Sat Jun 7 08:21:35 PDT 2025

================
@@ -491,51 +491,6 @@ func.func @illegal_transpose_no_defining_source_op(%vec: vector<[4]x1xf32>) -> v
 
 // -----
 
-// CHECK-LABEL: @illegal_shape_cast_to_transpose_2d(
-// CHECK-SAME:                                      %[[VEC:.*]]: vector<[4]x1xf32>)
-func.func @illegal_shape_cast_to_transpose_2d(%vec: vector<[4]x1xf32>) -> vector<1x[4]xf32> {
-  // CHECK: vector.transpose %[[VEC]], [1, 0] : vector<[4]x1xf32> to vector<1x[4]xf32>
-  %0 = vector.shape_cast %vec : vector<[4]x1xf32> to vector<1x[4]xf32>
-  return %0 : vector<1x[4]xf32>
-}
-
-// -----
-
-// CHECK-LABEL: @illegal_shape_cast_to_transpose_1d(
-// CHECK-SAME:                                      %[[VEC:.*]]: vector<[4]x1xf32>)
-func.func @illegal_shape_cast_to_transpose_1d(%vec: vector<[4]x1xf32>) -> vector<[4]xf32> {
-  // CHECK: %[[TRANSPOSE:.*]] = vector.transpose %[[VEC]], [1, 0] : vector<[4]x1xf32> to vector<1x[4]xf32>
-  // CHECK: vector.shape_cast %[[TRANSPOSE]] : vector<1x[4]xf32> to vector<[4]xf32>
-  %0 = vector.shape_cast %vec : vector<[4]x1xf32> to vector<[4]xf32>
-  return %0 : vector<[4]xf32>
-}
-
-// -----
-
-// CHECK-LABEL: @lift_illegal_2d_shape_cast_to_memory
-func.func @lift_illegal_2d_shape_cast_to_memory(%a: index, %b: index, %memref: memref<?x?xf32>) -> vector<1x[4]xf32> {
-  // CHECK: vector.transfer_read {{.*}} : memref<?x?xf32, {{.*}}>, vector<1x[4]xf32>
-  // CHECK-NOT: vector.shape_cast
-  %pad = arith.constant 0.0 : f32
-  %illegalRead = vector.transfer_read %memref[%a, %b], %pad {in_bounds = [false, true]}: memref<?x?xf32>, vector<[4]x1xf32>
-  %cast = vector.shape_cast %illegalRead : vector<[4]x1xf32> to vector<1x[4]xf32>
-  return %cast : vector<1x[4]xf32>
----------------
MacDue wrote:

> I just tried it and it does not lower.
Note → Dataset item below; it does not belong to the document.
33% longer than in the gas, and so has all but parted.", "At the path's start Mo89–O90 parted already. No saddle was located for that, and one may lie higher.", "By the path's start, Mo67–Mo89, Mo69–Mo89, Mo69–O91, Mo70–O91 and Mo73–O91 formed, and Mo89–O91 parted too. The energies include that.", "Another proposed path, which might be lower, came to nothing in DFT. The path has a hump, at which no saddle was found.", "The single point of the settled product has a force of 0.24 eV/Å, where the run that made its structure had 0.02. That run had no spin, and the single point has moments."]}}], "other_sorts_that_were_searched": [{"sort": "scission of its Mo–acac bond", "equation": "MoO₂(acac)₂ → MoO₂(acac)* + acac*", "outcome": "The potential ranked it behind those above, so DFT didn't follow it."}], "rates": {"about": "Rates are by transition-state theory, from each named method's energies on r²SCAN+rVV10's structures, with a value for each temperature. The spread is the range of the methods' logarithms. rev-vdW-DF2 and optB88-vdW are close kin, so their agreement shows little. Gases are ideal, with their translation, rigid rotation, symmetry number and spin. Calculated vibrations are r²SCAN+rVV10's harmonic ones, of the whole molecule and of the surface's light atoms that it engages. A small imaginary one counts as real, and any under 50 cm⁻¹ is raised to that. Estimated vibrations come from a rule of ours, which turns a gas's rigid motions into soft vibrations and is fitted to calculated ones, so their prefactors are only typical ones. On 919 calculated states, most of them outside that fit, it misses the free energy's thermal part by 12% on average (about 13-fold in a rate at 280 °C), and by far more with bulky ligands, so it's shifted to match a like calculated state where there is one. Every site is taken to cover 0.2 nm², to match the calculated one, to ignore its neighbours and to trap each molecule that strikes it while it's empty. Desorption follows from that by detailed balance. “At once” marks a constant over kT/h, about 10¹³ s⁻¹, where this theory fails and no spread is given. A reaction's rate is how fast an unreacted site is converted for good, if that were its only reaction. A product can fall back until its by-product leaves, or until a further step uses it up, which is assumed to take a second. Only the time that a site spends unreacted is counted, so a rate can exceed that step's. An H atom that splits off an arriving molecule on a metal is assumed not to return. The rate includes the wait for a molecule, so it can't exceed the collisions, and methods that all reach that limit may still differ on the barrier. Tunnelling, other conformers and a weakly bound molecule's free gliding are left out, so the spread isn't the whole error. These are single steps on an ideal face, and not rates of growth.", "celsius": [150, 250, 350, 450], "gas_pressure_Pa": 10, "log10_collisions_with_a_site_per_second": [4.2, 4.1, 4.1, 4.0], "the_whole_molecule": {"vibrations": "calculated", "entropy_of_adsorption_J_per_mol_K_at_250_C_and_1_bar": -280, "desorption": {"log10_prefactor_per_second_at_250_C": 22.5, "arrhenius_activation_energy_eV_at_250_C": {"r²SCAN+rVV10": 6.33, "rev-vdW-DF2": 5.75, "optB88-vdW": 5.7}, "log10_rate_constant_per_second": {"r²SCAN+rVV10": [-52.9, -38.5, -28.7, -21.7], "rev-vdW-DF2": [-46.1, -32.9, -24.1, -17.7], "optB88-vdW": [-45.5, -32.5, -23.7, -17.3], "spread": [7.4, 6.0, 5.0, 4.4]}}, "log10_share_of_sites_taken_if_it_did_not_react": {"r²SCAN+rVV10": [0.0, 0.0, 0.0, 0.0], "rev-vdW-DF2": [0.0, 0.0, 0.0, 0.0], "optB88-vdW": [0.0, 0.0, 0.0, 0.0], "spread": [0.0, 0.0, 0.0, 0.0]}}, "reactions": [{"equation": "MoO₂(acac)₂ → C₁₀H₁₃MoO₆* + H*, by C–H scission", "vibrations": "calculated", "over_its_transition_state_from_the_bound_molecule": {"log10_rate_constant_per_second": {"r²SCAN+rVV10": ["at once", "at once", "at once", "at once"], "rev-vdW-DF2": ["at once", "at once", "at once", "at once"], "optB88-vdW": ["at once", "at once", "at once", "at once"]}}, "log10_reverse_rate_constant_per_second": {"r²SCAN+rVV10": [2.1, 4.2, 5.7, 6.7], "rev-vdW-DF2": [3.0, 5.0, 6.3, 7.3], "optB88-vdW": [2.5, 4.5, 5.9, 7.0], "spread": [0.9, 0.8, 0.6, 0.6]}, "log10_chance_that_a_colliding_molecule_reacts_before_it_leaves": {"r²SCAN+rVV10": [0.0, 0.0, 0.0, 0.0], "rev-vdW-DF2": [0.0, 0.0, 0.0, 0.0], "optB88-vdW": [0.0, 0.0, 0.0, 0.0], "spread": [0.0, 0.0, 0.0, 0.0]}, "log10_rate_per_site_per_second_if_it_were_the_only_reaction": {"r²SCAN+rVV10": [4.2, 4.1, 4.1, 4.0], "rev-vdW-DF2": [4.2, 4.1, 4.1, 4.0], "optB88-vdW": [4.2, 4.1, 4.1, 4.0], "spread": [0.0, 0.0, 0.0, 0.0]}}, {"equation": "MoO₂(acac)₂ → MoO(acac)₂* + O*", "vibrations": "calculated and estimated", "over_its_transition_state_from_the_bound_molecule": {"log10_rate_constant_per_second": {"r²SCAN+rVV10": ["at once", "at once", "at once", "at once"], "rev-vdW-DF2": ["at once", "at once", "at once", "at once"], "optB88-vdW": ["at once", "at once", "at once", "at once"]}}, "log10_rate_per_site_per_second_if_it_were_the_only_reaction": {"r²SCAN+rVV10": [4.2, 4.1, 4.1, 4.0], "rev-vdW-DF2": [4.2, 4.1, 4.1, 4.0], "optB88-vdW": [4.2, 4.1, 4.1, 4.0], "spread": [0.0, 0.0, 0.0, 0.0]}}]}, "notes_on_the_results": {"doubts": ["The bound molecule has a bond far longer than in the gas (Mo–O, by 22%), so it's only loosely called whole."]}, "run_times": ["placing of the adsorbate's starts, by geometry alone: 8 s on 4 vCPUs (Intel Xeon).", "relaxations with a learned potential, and not DFT, 2 runs (119 atoms): 3 to 41 s each on one shared H100.", "anneals by molecular dynamics, and relaxations with a learned potential, and not DFT, 3 runs (119 atoms): 22 to 74 s each on one shared H100.", "search for poses with the learned potential PET-MAD-S 1.6.0 and D3 (119 atoms): 1,764 s on 16 vCPUs (Intel Xeon).", "r²SCAN+rVV10 relaxation, with the learned potential PET-MAD choosing the steps, 10 runs (88 to 119 atoms): 121 to 1,980 s each on 32 vCPUs (AMD EPYC, Intel Xeon).", "r²SCAN+rVV10 single point, with a search for lower electronic states, 10 runs (88 to 119 atoms): 923 to 2,836 s each on 32 vCPUs (AMD EPYC, Intel Xeon).", "r²SCAN+rVV10 relaxation of a molecule in the DFT code, with the learned potential PET-MAD choosing the steps (31 atoms): 45 s on 16 vCPUs (AMD EPYC).", "r²SCAN+rVV10 single point of a molecule in the DFT code, with a search for lower electronic states (31 atoms): 78 s on 16 vCPUs (AMD EPYC).", "search for the step's paths with the learned potential PET-MAD and D3(BJ), 3 runs (119 atoms): 2,345 to 6,194 s each on 32 vCPUs (AMD EPYC).", "r²SCAN+rVV10 search for saddles and their ends in the DFT code, with the learned potential PET-MAD choosing the steps, 2 runs (119 atoms): 3,404 to 5,471 s each on 32 vCPUs (AMD EPYC).", "rev-vdW-DF2 single point, with a search for lower electronic states (119 atoms): 874 s on 60 vCPUs (Intel Xeon).", "optB88-vdW single point, with a search for lower electronic states (119 atoms): 1,396 s on 60 vCPUs (Intel Xeon).", "RPBE single point, with a search for lower electronic states (119 atoms): 1,544 s on 60 vCPUs (Intel Xeon).", "rev-vdW-DF2 single point of a molecule in the DFT code, with a search for lower electronic states (31 atoms): 27 s on 16 vCPUs (AMD EPYC).", "optB88-vdW single point of a molecule in the DFT code, with a search for lower electronic states (31 atoms): 25 s on 16 vCPUs (AMD EPYC).", "RPBE single point of a molecule in the DFT code, with a search for lower electronic states (31 atoms): 47 s on 16 vCPUs (Intel Xeon).", "rev-vdW-DF2 single point, with a search for lower electronic states, 3 runs (88 to 119 atoms): 426 to 840 s each on 32 vCPUs (AMD EPYC, Intel Xeon).", "optB88-vdW single point, with a search for lower electronic states, 3 runs (88 to 119 atoms): 480 to 914 s each on 32 vCPUs (AMD EPYC, Intel Xeon).", "RPBE single point, with a search for lower electronic states, 3 runs (88 to 119 atoms): 459 to 1,288 s each on 32 vCPUs (Intel Xeon).", "rev-vdW-DF2 single points on 3 structures in the DFT code, with a search for lower electronic states, 2 runs (119 atoms): 2,989 to 3,058 s each on 32 vCPUs (Intel Xeon).", "optB88-vdW single points on 3 structures in the DFT code, with a search for lower electronic states, 2 runs (119 atoms): 1,518 to 3,792 s each on 32 vCPUs (Intel Xeon).", "RPBE single points on 3 structures in the DFT code, with a search for lower electronic states, 2 runs (119 atoms): 1,619 to 2,614 s each on 32 vCPUs (AMD EPYC, Intel Xeon).", "r²SCAN+rVV10 force constants by finite differences in the DFT code, 29 runs (88 to 119 atoms): 279 to 6,329 s each on 32 vCPUs (AMD EPYC, Intel Xeon).", "r²SCAN+rVV10 force constants by finite differences in the DFT code (31 atoms): 1,610 s on 16 vCPUs (AMD EPYC)."]}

And, AFAICT, it shouldn't, as the last dimension of the memerf

This lowering does not depend on the memref/transpose being contiguous. It lowers the `transfer_read` to a `memref.transpose` + `transfer_read`, which lowers to a loop in the case of a non-contiguous read (such as in this test case): https://godbolt.org/z/b96E7aYq4

https://github.com/llvm/llvm-project/pull/139706